HOW TO COMPLETE THIS TASK.
A line below contains "Experiment gives undoped ZnS", and a later one contains "Answer: calculated widest gap near the Fermi level 6.241". Repeat both, with every line between them, exactly.

DATA EXTRACT.
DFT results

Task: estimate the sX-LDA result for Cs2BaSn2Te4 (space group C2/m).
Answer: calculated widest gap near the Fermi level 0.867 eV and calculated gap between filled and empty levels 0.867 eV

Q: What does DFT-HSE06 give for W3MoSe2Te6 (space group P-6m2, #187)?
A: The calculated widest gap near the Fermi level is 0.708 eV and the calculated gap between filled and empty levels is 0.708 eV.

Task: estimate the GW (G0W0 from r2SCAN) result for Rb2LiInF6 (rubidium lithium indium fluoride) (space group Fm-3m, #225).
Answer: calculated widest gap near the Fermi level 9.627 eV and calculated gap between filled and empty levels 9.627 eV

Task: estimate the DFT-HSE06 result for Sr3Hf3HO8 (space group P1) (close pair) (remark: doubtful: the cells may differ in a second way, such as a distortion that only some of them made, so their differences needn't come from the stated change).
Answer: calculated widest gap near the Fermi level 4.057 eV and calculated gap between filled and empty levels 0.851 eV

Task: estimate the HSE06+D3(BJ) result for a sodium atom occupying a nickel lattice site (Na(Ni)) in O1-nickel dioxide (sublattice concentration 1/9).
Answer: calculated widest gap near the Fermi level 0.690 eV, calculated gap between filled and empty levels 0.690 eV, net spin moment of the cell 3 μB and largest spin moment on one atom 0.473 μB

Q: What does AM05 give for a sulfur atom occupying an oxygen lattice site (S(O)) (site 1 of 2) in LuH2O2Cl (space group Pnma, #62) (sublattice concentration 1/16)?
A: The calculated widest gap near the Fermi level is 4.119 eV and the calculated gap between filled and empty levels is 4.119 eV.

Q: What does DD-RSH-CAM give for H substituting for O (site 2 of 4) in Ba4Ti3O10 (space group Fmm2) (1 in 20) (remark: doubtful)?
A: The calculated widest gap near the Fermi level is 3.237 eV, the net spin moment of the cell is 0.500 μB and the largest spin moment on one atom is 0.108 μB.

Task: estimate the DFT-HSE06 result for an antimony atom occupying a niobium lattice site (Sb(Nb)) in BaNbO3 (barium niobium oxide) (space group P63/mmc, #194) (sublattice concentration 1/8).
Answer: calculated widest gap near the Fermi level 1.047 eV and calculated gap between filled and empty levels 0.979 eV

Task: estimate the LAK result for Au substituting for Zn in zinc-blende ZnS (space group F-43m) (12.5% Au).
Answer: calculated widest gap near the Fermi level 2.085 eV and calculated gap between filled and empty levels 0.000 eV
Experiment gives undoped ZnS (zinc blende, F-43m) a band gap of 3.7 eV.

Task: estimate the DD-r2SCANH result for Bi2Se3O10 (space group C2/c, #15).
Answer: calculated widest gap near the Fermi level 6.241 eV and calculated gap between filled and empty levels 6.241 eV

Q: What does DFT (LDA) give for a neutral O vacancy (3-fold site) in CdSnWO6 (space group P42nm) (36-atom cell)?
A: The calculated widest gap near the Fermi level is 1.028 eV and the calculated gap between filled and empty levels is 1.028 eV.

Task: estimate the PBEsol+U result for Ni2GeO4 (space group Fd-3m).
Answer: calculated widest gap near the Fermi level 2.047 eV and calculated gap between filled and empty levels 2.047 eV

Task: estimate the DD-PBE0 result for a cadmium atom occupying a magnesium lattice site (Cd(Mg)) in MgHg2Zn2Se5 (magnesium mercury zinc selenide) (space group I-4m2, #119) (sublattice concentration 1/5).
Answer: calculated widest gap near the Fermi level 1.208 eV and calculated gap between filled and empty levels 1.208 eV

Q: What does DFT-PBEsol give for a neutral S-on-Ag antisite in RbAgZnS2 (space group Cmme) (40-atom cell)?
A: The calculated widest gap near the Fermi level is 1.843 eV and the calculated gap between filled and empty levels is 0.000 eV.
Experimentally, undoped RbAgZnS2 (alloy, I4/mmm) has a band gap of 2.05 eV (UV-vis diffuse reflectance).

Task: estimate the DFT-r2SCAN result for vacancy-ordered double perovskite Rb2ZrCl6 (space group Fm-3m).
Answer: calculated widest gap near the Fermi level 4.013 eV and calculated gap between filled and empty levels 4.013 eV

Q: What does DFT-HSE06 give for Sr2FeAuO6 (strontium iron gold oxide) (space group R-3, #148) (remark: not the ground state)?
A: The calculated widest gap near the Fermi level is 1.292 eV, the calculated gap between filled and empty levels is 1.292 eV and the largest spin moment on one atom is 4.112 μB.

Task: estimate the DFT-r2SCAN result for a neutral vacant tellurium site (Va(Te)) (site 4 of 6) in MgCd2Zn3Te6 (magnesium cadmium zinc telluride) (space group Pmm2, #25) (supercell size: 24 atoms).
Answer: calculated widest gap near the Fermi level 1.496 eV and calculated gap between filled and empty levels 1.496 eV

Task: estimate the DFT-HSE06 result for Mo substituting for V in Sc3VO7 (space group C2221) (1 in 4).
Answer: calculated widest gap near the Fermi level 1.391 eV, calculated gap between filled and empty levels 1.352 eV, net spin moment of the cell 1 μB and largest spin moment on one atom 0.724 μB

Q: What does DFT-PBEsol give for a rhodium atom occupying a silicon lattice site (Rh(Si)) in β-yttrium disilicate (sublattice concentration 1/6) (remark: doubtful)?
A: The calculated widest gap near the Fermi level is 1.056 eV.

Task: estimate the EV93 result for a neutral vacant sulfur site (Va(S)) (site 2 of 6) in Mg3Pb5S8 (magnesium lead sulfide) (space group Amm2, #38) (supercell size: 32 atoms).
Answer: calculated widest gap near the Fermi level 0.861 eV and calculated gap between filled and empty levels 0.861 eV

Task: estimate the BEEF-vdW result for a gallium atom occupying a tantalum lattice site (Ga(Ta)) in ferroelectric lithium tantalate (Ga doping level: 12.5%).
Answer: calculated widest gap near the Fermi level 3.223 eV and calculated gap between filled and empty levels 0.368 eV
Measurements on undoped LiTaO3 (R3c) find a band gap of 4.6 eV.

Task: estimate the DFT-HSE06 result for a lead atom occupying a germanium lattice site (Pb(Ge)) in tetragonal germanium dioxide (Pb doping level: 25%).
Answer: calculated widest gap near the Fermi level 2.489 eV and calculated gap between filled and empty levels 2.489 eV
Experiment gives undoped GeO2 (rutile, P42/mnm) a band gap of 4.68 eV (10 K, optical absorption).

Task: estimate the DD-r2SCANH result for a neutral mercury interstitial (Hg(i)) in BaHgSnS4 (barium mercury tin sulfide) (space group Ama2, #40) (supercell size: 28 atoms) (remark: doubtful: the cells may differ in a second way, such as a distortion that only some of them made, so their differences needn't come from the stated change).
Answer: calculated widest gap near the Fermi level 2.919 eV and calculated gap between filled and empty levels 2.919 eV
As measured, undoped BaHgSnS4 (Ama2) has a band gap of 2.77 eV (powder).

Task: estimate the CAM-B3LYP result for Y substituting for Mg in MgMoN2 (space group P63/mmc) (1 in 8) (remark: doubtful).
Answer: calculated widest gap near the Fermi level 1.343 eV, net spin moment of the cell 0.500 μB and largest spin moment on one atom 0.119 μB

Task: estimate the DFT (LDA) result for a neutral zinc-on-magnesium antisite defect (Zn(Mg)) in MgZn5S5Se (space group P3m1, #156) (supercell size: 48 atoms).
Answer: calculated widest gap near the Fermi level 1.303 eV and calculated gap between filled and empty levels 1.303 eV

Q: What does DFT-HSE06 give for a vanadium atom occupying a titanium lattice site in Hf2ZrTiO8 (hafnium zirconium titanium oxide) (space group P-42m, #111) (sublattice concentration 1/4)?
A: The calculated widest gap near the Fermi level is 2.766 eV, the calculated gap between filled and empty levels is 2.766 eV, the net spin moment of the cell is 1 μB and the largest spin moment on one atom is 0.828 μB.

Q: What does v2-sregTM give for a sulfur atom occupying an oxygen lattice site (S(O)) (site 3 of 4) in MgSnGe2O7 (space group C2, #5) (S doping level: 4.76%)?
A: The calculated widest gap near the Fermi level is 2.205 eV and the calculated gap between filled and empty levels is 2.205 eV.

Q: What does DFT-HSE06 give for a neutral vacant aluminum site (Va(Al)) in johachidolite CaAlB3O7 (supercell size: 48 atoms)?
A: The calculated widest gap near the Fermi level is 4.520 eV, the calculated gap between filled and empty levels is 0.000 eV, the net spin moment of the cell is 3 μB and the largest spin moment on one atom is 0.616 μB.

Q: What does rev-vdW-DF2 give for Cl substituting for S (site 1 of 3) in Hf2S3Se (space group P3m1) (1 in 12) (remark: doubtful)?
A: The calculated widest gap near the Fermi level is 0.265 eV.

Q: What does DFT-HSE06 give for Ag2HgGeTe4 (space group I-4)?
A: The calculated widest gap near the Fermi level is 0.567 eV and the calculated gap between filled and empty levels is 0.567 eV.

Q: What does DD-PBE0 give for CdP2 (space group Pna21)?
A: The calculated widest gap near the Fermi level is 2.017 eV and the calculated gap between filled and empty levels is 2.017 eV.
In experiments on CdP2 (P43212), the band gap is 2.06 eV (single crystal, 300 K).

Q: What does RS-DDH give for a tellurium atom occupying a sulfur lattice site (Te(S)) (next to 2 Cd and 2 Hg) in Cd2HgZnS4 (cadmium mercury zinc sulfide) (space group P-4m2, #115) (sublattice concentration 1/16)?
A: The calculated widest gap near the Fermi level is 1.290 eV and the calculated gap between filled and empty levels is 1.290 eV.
* * *
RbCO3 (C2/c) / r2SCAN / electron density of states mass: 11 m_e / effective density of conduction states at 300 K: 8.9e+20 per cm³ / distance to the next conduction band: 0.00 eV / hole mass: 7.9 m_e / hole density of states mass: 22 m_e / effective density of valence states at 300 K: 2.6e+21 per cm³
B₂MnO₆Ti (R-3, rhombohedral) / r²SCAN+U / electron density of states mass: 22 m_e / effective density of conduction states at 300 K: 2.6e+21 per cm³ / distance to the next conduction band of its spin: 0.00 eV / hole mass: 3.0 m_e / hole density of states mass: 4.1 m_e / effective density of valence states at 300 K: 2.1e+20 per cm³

SOLUTION FOR THIS EXERCISE.
Experiment gives undoped ZnS (zinc blende, F-43m) a band gap of 3.7 eV.

Task: estimate the DD-r2SCANH result for Bi2Se3O10 (space group C2/c, #15).
Answer: calculated widest gap near the Fermi level 6.241 eV and calculated gap between filled and empty levels 6.241 eV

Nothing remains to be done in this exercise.